Here’s an example of an article we wrote on the top alternatives to Sharepoint.
It did great things for SEO, but performed poorly on social. And we’re okay with that– we have other articles that performed much better on social that, while didn’t pull in as much traffic from Google, were able to spread the word in the social media world.
This also doesn’t meant that one article can’t satisfy more than one “goal”. If it’s possible to satisfy two or more in one piece, pursue that– just make sure that you commit to each goal.
We’re constantly experimenting with different types of formats to see what works. While it may feel like a shot in the dark, trying different things makes it easier to determine what type of content resonates more with your audience. Sometimes, there’s nothing better than trial and error to figure out what type of content your readers crave the most.

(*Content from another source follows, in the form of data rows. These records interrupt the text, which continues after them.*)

moved their mean barriers by up to 0.7 eV, and the standard errors leave that out.", "A stack has a gap if r²SCAN gives it over 0.3 eV at its one k-point. The others are averaged in, and the mean is unsound if they are the majority.", "By our own rule, a cell is partly crystallised if its cations' strongest Bragg peak is over half a perfect crystal's. Glassy ones have 0.15 to 0.4 of it, and some lie between.", "The hybrid's gaps of these glasses can miss those of real films by about 2 eV either way. Silica's is 9.9 eV against a measured 8.9 (Afanas'ev and Stesmans, 2000)."], "against_photoemission": "This very pair wasn't compared. In the check's Ta₂O₅ on Si, the barrier for holes is 0.53 eV above one group's measured value. This design may miss by another amount.", "this_stack": {"electron_barrier_ev": 0.91, "hole_barrier_ev": 3.424, "r2scan_gap_at_one_k_point_ev": 1.132}, "mean_of_all_stacks": {"electron_barrier_ev": 0.449, "hole_barrier_ev": 3.884, "percent_with_a_gap": 70.0}, "partly_crystallised": false, "strongest_bragg_peak_of_the_cations": 0.235, "mean_atom_of_the_channel_faces": {"bonds_to_insulator_anions": 2.0, "bonds_to_insulator_cations": 0.0, "bonds_along_the_face": 0.0, "share_with_under_four_bonds": 0.0}, "largest_force_left_ev_angstrom": 0.054, "quench_ps": 13.8, "structure_from_learned_potential": {"lattice_angstrom": [[10.88, 0.0, 0.0], [0.0, 10.88, 0.0], [0.0, 0.0, 31.075]], "sites_fractional": [["Si", 0.0118, 0.0291, 0.4396], ["Si", 0.22, 0.2383, 0.4382], ["Si", 0.0165, 0.5244, 0.4374], ["Si", 0.214, 0.7376, 0.4395], ["Si", 0.5237, 0.0268, 0.4369], ["Si", 0.7333, 0.2339, 0.4399], ["Si", 0.5192, 0.5285, 0.4418], ["Si", 0.722, 0.7395, 0.4411], ["Si", 0.1211, 0.3806, 0.3932], ["Si", 0.3713, 0.1308, 0.3965], ["Si", 0.1158, 0.8813, 0.3952], ["Si", 0.3706, 0.6316, 0.3985], ["Si", 0.6244, 0.3812, 0.3977], ["Si", 0.8721, 0.1299, 0.3941], ["Si", 0.6227, 0.8783, 0.394], ["Si", 0.87, 0.6329, 0.3969], ["Si", 0.9982, 0.2527, 0.35], ["Si", 0.2512, 0.0004, 0.3518], ["Si", 0.996, 0.7525, 0.351], ["Si", 0.2532, 0.5024, 0.3514], ["Si", 0.4993, 0.254, 0.3522], ["Si", 0.7515, 0.9997, 0.3505], ["Si", 0.4964, 0.7512, 0.3515], ["Si", 0.7513, 0.5013, 0.3521], ["Si", 0.125, 0.125, 0.3063], ["Si", 0.375, 0.375, 0.3063], ["Si", 0.125, 0.625, 0.3063], ["Si", 0.375, 0.875, 0.3063], ["Si", 0.625, 0.125, 0.3063], ["Si", 0.875, 0.375, 0.3063], ["Si", 0.625, 0.625, 0.3063], ["Si", 0.875, 0.875, 0.3063], ["Si", 0.0, 0.0, 0.2626], ["Si", 0.25, 0.25, 0.2626], ["Si", 0.0, 0.5, 0.2626], ["Si", 0.25, 0.75, 0.2626], ["Si", 0.5, 0.0, 0.2626], ["Si", 0.75, 0.25, 0.2626], ["Si", 0.5, 0.5, 0.2626], ["Si", 0.75, 0.75, 0.2626], ["Si", 0.125, 0.375, 0.2188], ["Si", 0.375, 0.125, 0.2188], ["Si", 0.125, 0.875, 0.2188], ["Si", 0.375, 0.625, 0.2188], ["Si", 0.625, 0.375, 0.2188], ["Si", 0.875, 0.125, 0.2188], ["Si", 0.625, 0.875, 0.2188], ["Si", 0.875, 0.625, 0.2188], ["Si", 0.0, 0.25, 0.1751], ["Si", 0.25, 0.0, 0.1751], ["Si", 0.0, 0.75, 0.1751], ["Si", 0.25, 0.5, 0.1751], ["Si", 0.5, 0.25, 0.1751], ["Si", 0.75, 0.0, 0.1751], ["Si", 0.5, 0.75, 0.1751], ["Si", 0.75, 0.5, 0.1751], ["Si", 0.125, 0.125, 0.1313], ["Si", 0.375, 0.375, 0.1313], ["Si", 0.125, 0.625, 0.1313], ["Si", 0.375, 0.875, 0.1313], ["Si", 0.625, 0.125, 0.1313], ["Si", 0.875, 0.375, 0.1313], ["Si", 0.625, 0.625, 0.1313], ["Si", 0.875, 0.875, 0.1313], ["Si", 0.0031, 0.9936, 0.0892], ["Si", 0.2547, 0.2486, 0.087], ["Si", 0.001, 0.4961, 0.0878], ["Si", 0.2565, 0.7463, 0.0868], ["Si", 0.503, 0.9944, 0.0867], ["Si", 0.7503, 0.2523, 0.0875], ["Si", 0.503, 0.4953, 0.0857], ["Si", 0.7527, 0.7493, 0.0873], ["Si", 0.1254, 0.3709, 0.044], ["Si", 0.3823, 0.1234, 0.0432], ["Si", 0.1262, 0.8691, 0.0448], ["Si", 0.3823, 0.6226, 0.041], ["Si", 0.6291, 0.3721, 0.0399], ["Si", 0.8803, 0.1227, 0.0485], ["Si", 0.6279, 0.8681, 0.0417], ["Si", 0.8773, 0.6215, 0.0445], ["Si", 0.0214, 0.2194, 0.0032], ["Si", 0.2316, 0.0168, 0.0048], ["Si", 0.0258, 0.719, 0.0017], ["Si", 0.2325, 0.5139, 0.002], ["Si", 0.5296, 0.2182, 0.9972], ["Si", 0.7441, 0.017, 0.0048], ["Si", 0.5302, 0.7209, 0.9953], ["Si", 0.7427, 0.5166, 0.9982], ["Ta", 0.6926, 0.9999, 0.6691], ["O", 0.1182, 0.4292, 0.6299], ["O", 0.6545, 0.9034, 0.7253], ["O", 0.5251, 0.128, 0.5917], ["O", 0.3525, 0.3593, 0.6629], ["O", 0.9213, 0.8538, 0.7417], ["O", 0.7526, 0.3095, 0.8039], ["O", 0.5374, 0.6727, 0.8656], ["O", 0.2464, 0.858, 0.8672], ["O", 0.663, 0.0886, 0.7904], ["O", 0.9643, 0.4022, 0.7781], ["Ta", 0.4852, 0.8236, 0.7087], ["O", 0.5253, 0.8972, 0.8392], ["O", 0.9102, 0.238, 0.8655], ["Ta", 0.1987, 0.9849, 0.9046], ["O", 0.7275, 0.0777, 0.8714], ["Ta", 0.2969, 0.0416, 0.7408], ["O", 0.1158, 0.1342, 0.4506], ["Ta", 0.6379, 0.2641, 0.6009], ["O", 0.0082, 0.9954, 0.6666], ["O", 0.2491, 0.8179, 0.4831], ["O", 0.88, 0.8247, 0.5684], ["O", 0.7264, 0.8191, 0.9048], ["Nb", 0.2163, 0.4547, 0.9001], ["O", 0.2414, 0.637, 0.633], ["Ta", 0.4917, 0.0357, 0.5409], ["O", 0.952, 0.4537, 0.4773], ["O", 0.1038, 0.9146, 0.59], ["O", 0.7571, 0.8504, 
6.24, 44.17], [5.85, 10.54, 42.8], [-5.66, 10.54, 42.8], [1.87, 6.24, 42.8], [-1.68, 14.84, 42.8], [-1.89, 4.09, 41.2], [6.07, 8.39, 41.2], [2.09, 8.39, 41.2], [2.09, 4.09, 41.2], [-7.86, 8.6, 39.63], [0.1, 3.9, 39.62], [-3.88, 12.89, 39.63], [4.08, 8.19, 39.62], [4.09, 10.55, 38.41], [0.11, 6.25, 38.41], [-1.69, 1.94, 36.91], [-6.05, 10.55, 36.92], [2.29, 6.24, 36.91], [-2.08, 14.84, 36.92], [6.07, 8.39, 35.47], [-1.89, 4.1, 35.49], [2.09, 4.09, 35.47], [2.09, 8.39, 35.49], [0.11, 16.83, 33.74], [0.1, 4.25, 33.74], [-3.87, 12.53, 33.74], [4.08, 8.55, 33.74], [0.1, 1.95, 32.51], [4.08, 6.24, 32.51], [5.87, 10.58, 31.13], [-5.65, 10.58, 31.12], [1.84, 6.23, 31.18], [-1.65, 14.84, 31.21], [-1.95, 4.1, 29.42], [6.11, 8.43, 29.58], [2.17, 8.45, 29.67], [2.07, 4.14, 29.53], [0.11, 16.58, 28.06], [0.11, 3.71, 27.94], [4.07, 4.43, 27.96], [4.1, 8.12, 28.12], [0.01, 6.21, 27.03], [0.1, 14.83, 48.77], [-5.43, 6.25, 48.56], [-1.85, 6.27, 48.62], [-1.94, 10.51, 48.62], [1.65, 10.52, 48.56], [2.09, 12.69, 47.12], [-5.81, 8.5, 47.15], [-1.89, 8.39, 47.17], [-1.96, 12.58, 47.15], [4.11, 12.52, 45.42], [-3.85, 8.55, 45.38], [0.06, 8.24, 45.38], [0.06, 12.86, 45.43], [-3.88, 6.24, 44.17], [0.1, 10.54, 44.17], [1.87, 14.84, 42.8], [-1.68, 6.25, 42.8], [-2.11, 10.54, 42.8], [2.3, 10.54, 42.8], [-5.87, 8.39, 41.2], [2.09, 12.69, 41.2], [-1.89, 12.69, 41.2], [-1.89, 8.39, 41.2], [-3.88, 4.3, 39.63], [-3.88, 8.19, 39.62], [0.1, 8.6, 39.63], [0.1, 12.49, 39.62], [0.11, 14.84, 38.41], [-3.87, 10.55, 38.41], [-5.67, 6.24, 36.91], [-2.08, 6.25, 36.92], [-1.69, 10.54, 36.91], [1.9, 10.55, 36.92], [2.09, 12.69, 35.47], [-5.87, 8.39, 35.49], [-1.89, 8.39, 35.47], [-1.89, 12.69, 35.49], [4.09, 12.53, 33.74], [-3.88, 8.55, 33.74], [0.11, 8.23, 33.74], [0.1, 12.85, 33.74], [-3.88, 6.24, 32.51], [0.1, 10.54, 32.51], [1.95, 14.83, 31.04], [-1.7, 6.2, 31.08], [-2.12, 10.64, 31.15], [2.29, 10.66, 31.15], [-5.88, 8.48, 29.51], [2.07, 12.74, 29.37], [-1.85, 12.81, 29.51], [-1.88, 8.46, 29.65], [4.06, 12.33, 27.86], [-3.81, 8.33, 28.0], [0.14, 8.54, 28.13], [0.04, 12.35, 27.89], [-3.24, 10.69, 26.99]], "largest_force_eV_per_A": 0.031}, "notes_on_the_results": {"warnings": ["The slab of AgIn₅Se₈ carries a field, by which its levels are put 0.19 eV higher at the interface than in its middle. The values are less sure for that.", "AgIn₅Se₈'s bare levels, and so the dipole, are those of its partly filled plane, and may be far from a real surface's. So may the line-up, where the crystals hardly bond."]}, "run_times": ["structure search with the learned potential PET-MAD and D3 (224 atoms): 285 s on 16 vCPUs (Intel Xeon).", "r²SCAN+rVV10 potentials and edges of a bulk crystal in our DFT code, 2 runs (4 to 14 atoms): 4 to 7 s each on 16 vCPUs (AMD EPYC).", "HSE06 band edges of a bulk crystal in our DFT code (4 atoms): 20 s on 16 vCPUs (AMD EPYC).", "HSE06 band edges of a bulk crystal in our DFT code (14 atoms): 17 s on 16 vCPUs (AMD EPYC).", "r²SCAN+rVV10 relaxation of a slab in our DFT code, 3 runs (112 to 224 atoms): 84 to 954 s each on 16 vCPUs (AMD EPYC).", "r²SCAN+rVV10 single point of a slab in our DFT code, 3 runs (112 to 224 atoms): 53 to 414 s each on 16 vCPUs (AMD EPYC, Intel Xeon)."]}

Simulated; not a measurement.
{"formula": "AgSO3F", "space_group": "P2_1", "property": "point defect", "of": {"defect": "interstitial O"}, "method": {"name": "r²SCAN supercell at one k-point, searched from several starting structures in PBEsol, corrected for its size, and set against HSE06's band edges", "program": "VASP 6.6.1, with our DFT code for the band edges and the permittivity, and pydefect 0.10.1 for the correction", "known_error": "This sort of defect wasn't checked systematically, but donors' levels deeper than 0.1 eV were 0.4 eV from measured ones on average, and anion vacancies' 0.6 eV; formation energies were 0.5 eV off for Schottky and Frenkel pairs, nearly all in halides, and a like calculation of neutral oxygen vacancies was 0.8 eV off."}, "notes": ["Charges from +2 to −2 were calculated, in a supercell of 72 atoms whose images lie 9.7 Å apart. There, at one mean-value k-point, away from Γ, VASP relaxed 23 defect structures with PBEsol, and then, with r²SCAN, the best at each charge that the defect held. A relaxation stops, often at its first step in the second functional, once it is predicted to gain under 4 meV more in the first or 8 meV in the second, and that gain is counted. One that runs out of steps may have up to 50 meV left. The size correction (after Kumagai and Oba) uses a static permittivity of 5.6 to 6.3 by axis.", "The remaining notes are on the crystal's structure and ground state.", "r²SCAN puts Cu's and Ag's filled d levels too high, so such a compound's gap is typically 0.8 to 1.5 eV too narrow, and can close."], "caution": "Some of these results are doubtful; see the notes after them.", "structure": {"cell": {"a": 5.402, "b": 8.205, "c": 7.57, "beta": 94.94}, "sites": [["Ag", "2a", 0.2074, 0, 0.1942], ["Ag", "2a", 0.2076, 0.5253, 0.2227], ["S", "2a", 0.2742, 0.2844, 0.6511], ["S", "2a", 0.3231, 0.7619, 0.8228], ["O", "2a", 0.0593, 0.2676, 0.7523], ["O", "2a", 0.2156, 0.6151, 0.8896], ["O", "2a", 0.2201, 0.9144, 0.8791], ["O", "2a", 0.2632, 0.4164, 0.5261], ["O", "2a", 0.4067, 0.2599, 0.1705], ["O", "2a", 0.488, 0.7646, 0.2457], ["F", "2a", 0.2396, 0.7582, 0.6177], ["F", "2a", 0.2587, 0.1233, 0.5315]], "relaxed_in": "r²SCAN", "starting_structure": "a calculated one from the Materials Project"}, "values": {"stable_charges": null, "transition_levels": null, "formation_energy_with_fermi_level_at_valence_band_top_eV": null, "formation_energy_with_fermi_level_in_mid_gap_eV": null}, "ground_state": {"method": "r²SCAN", "program": "our DFT code", "energy_above_hull_meV_per_atom": 0, "magnetic_order": "none"}, "notes_on_the_results": {"notes": ["The band edges are HSE06's, by our DFT code, 4.4 eV apart. Aligned by the mean electrostatic potential, HSE06's valence-band top lies 0.96 eV below r²SCAN's, and its conduction-band bottom 0.57 eV above r²SCAN's, whose gap is 2.86 eV with the supercell's settings. Unless it is said below, a deep level stays put while those edges move, so its depth changes by that edge's shift.", "The defect's levels aren't settled, since at a charge of 0 the whole cell rearranged. Started from the same rearrangement, the perfect supercell gains nothing that matters in PBEsol, so the rearrangement is the defect's own, and reaches too far for this cell.", "The study goes on without counting those runs of the defect, so none of the numbers below is settled. As the Fermi level rises through the gap, the defect's charge goes from 0 to −1, then −2. (0/−1) isn't settled: at a charge of 0, a state that holds its hole may be missing. (−1/−2) lies 3.17 eV above the valence-band top and 1.22 eV below the conduction-band bottom: its hole traps itself on a single Ag (one with 1 F and 2 O neighbours). That comes from the closed shell's own orbital, counted from the band edge, which avoids the self-interaction that spreads such a carrier. This level moves with that edge, so HSE06's shift is no part of its depth. It isn't known whether the defect can turn positive.", "At a charge of −2, it has 1 S at 1.47 Å, and one F atom has moved 2.0 Å away from it. At a charge of −1 the defect has the trapped hole. 70% of its orbital is on one Ag, with 13% on one F nearby. The Ag's bond to F, of 2.20 Å, shortens by 0.20 Å, and its 2 bonds to O, of 2.48 Å, change by between −0.27 and +0.12 Å. The Ag moves 0.35 Å relative to those neighbours.", "Formation energy, not settled: 0.55 eV with the Fermi level in mid-gap (2.50 eV or less at the valence-band top and −2.87 eV at the conduction-band bottom), under the conditions of growth that favour the defect most, with a chemical potential, counted from the element at 0 K, of −1.10 eV for O, in equilibrium with O₂ gas at 1000 K and 1 bar. Under the conditions that favour it least, it costs 0.63 eV more. Where the energy is below zero, the defect would form until it had moved the Fermi level.", "At a charge of −1 the defect can capture an electron from the conduction-band bottom, which frees 1.22 eV. Its luminescence isn't settled, since its levels aren't, so these numbers are only for information. The atoms then move, by 8.8 amu^½ Å in mass-weighted distance, and give 1.44 eV to phonons, which is more than that, so it gives off no light. Of that relaxation, 0.60 eV is the correction for the cell's size, mostly for the ions' polarisation beyond it. The motion and its forces are only those within the cell. By the forces that set off that motion, the phonons' mean energy is 58 meV, and so the Huang–Rhys factor is 25. The two states' parabolas cross 0.01 eV up, which is the classical barrier to capture without light. Any error in HSE06's gap passes into these energies.", "At a charge of 0 and −2 at least one starting structure didn't settle, or rearranged the whole cell, and is left out.", "These further numbers aren't settled. Another state at a charge of 0 isn't counted, since the whole cell rearranged. If it is counted, then by r²SCAN's own states, at +2, +1, 0, −1 and −2, without the trapped one, (0/−1) lies 0.99 eV above the valence-band top.", "Only its likeliest places were calculated, so a lower one may have been missed. At a charge of −2 it has pushed one F so far that it may have taken that atom's site, and left that atom as the interstitial. The two may then cost less apart. Only the nearest neighbours are listed, so longer bonds may be left out."]}, "run_times": {"this_property": ["Our DFT code, r²SCAN single point (24 atoms, 36 k-points): 24 s on 4 vCPUs (Intel Xeon 6975P-C).", "Our DFT code, HSE06 single point with band energies (24 atoms, 36 k-points, bands at 1 k-point): 2.5 min on 16 vCPUs (AMD EPYC).", "Our DFT code, r²SCAN single point with band energies (24 atoms, 60 k-points, bands at 4 k-points): 18 s on 4 vCPUs (AMD EPYC 9R45).", "Our DFT code, r²SCAN DFPT Γ-point phonons, permittivity and Born charges with their ground state (24 atoms, 36 k-points, further k-points of its own for the field's response): 7 s on one H100 GPU.", "pydefect, finite-size charge corrections, 27 runs: 2 to 4 s each on 4 vCPUs, summing to 78 s.", "Its runs, timed or not, include those on the perfect crystal, and any on an element, but not those behind its hull of competing phases."]}}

At the end of 2015, I reflected on everything that we’d learned in our first year as content marketers. Reflecting upon 2016, it’s clear that learning is a never-ending process. It’s a discipline that, given its reliance on Google, is prone to constant changes.
Having said that, I feel much more knowledgeable about the inner workings of content marketing, and two years in, I think we have a pretty good grasp of content marketing at GetApp.
To summarize what we’ve learned this past year:
It may not be an exact science, but it can help direct content and answer audience questions. Don’t forget that SEO often means playing the long game– just become somethings fails right now, doesn’t mean that it’s a failure.
If you’re looking for backlinks, make sure to provide content that people actually want to link to. If you’re looking for social amplification, investing in an advocacy tool can help your content get more traction on social media.
Having a content strategy helps define the purpose of your content marketing. From there, you can decide on the type of content that you need to produce to achieve that. Having a content mix is healthy, and there is nothing wrong with trialing different types of content in order to see what works best.
As we continue our content marketing journey in 2017, we’re sure to learn even more lessons throughout the coming year.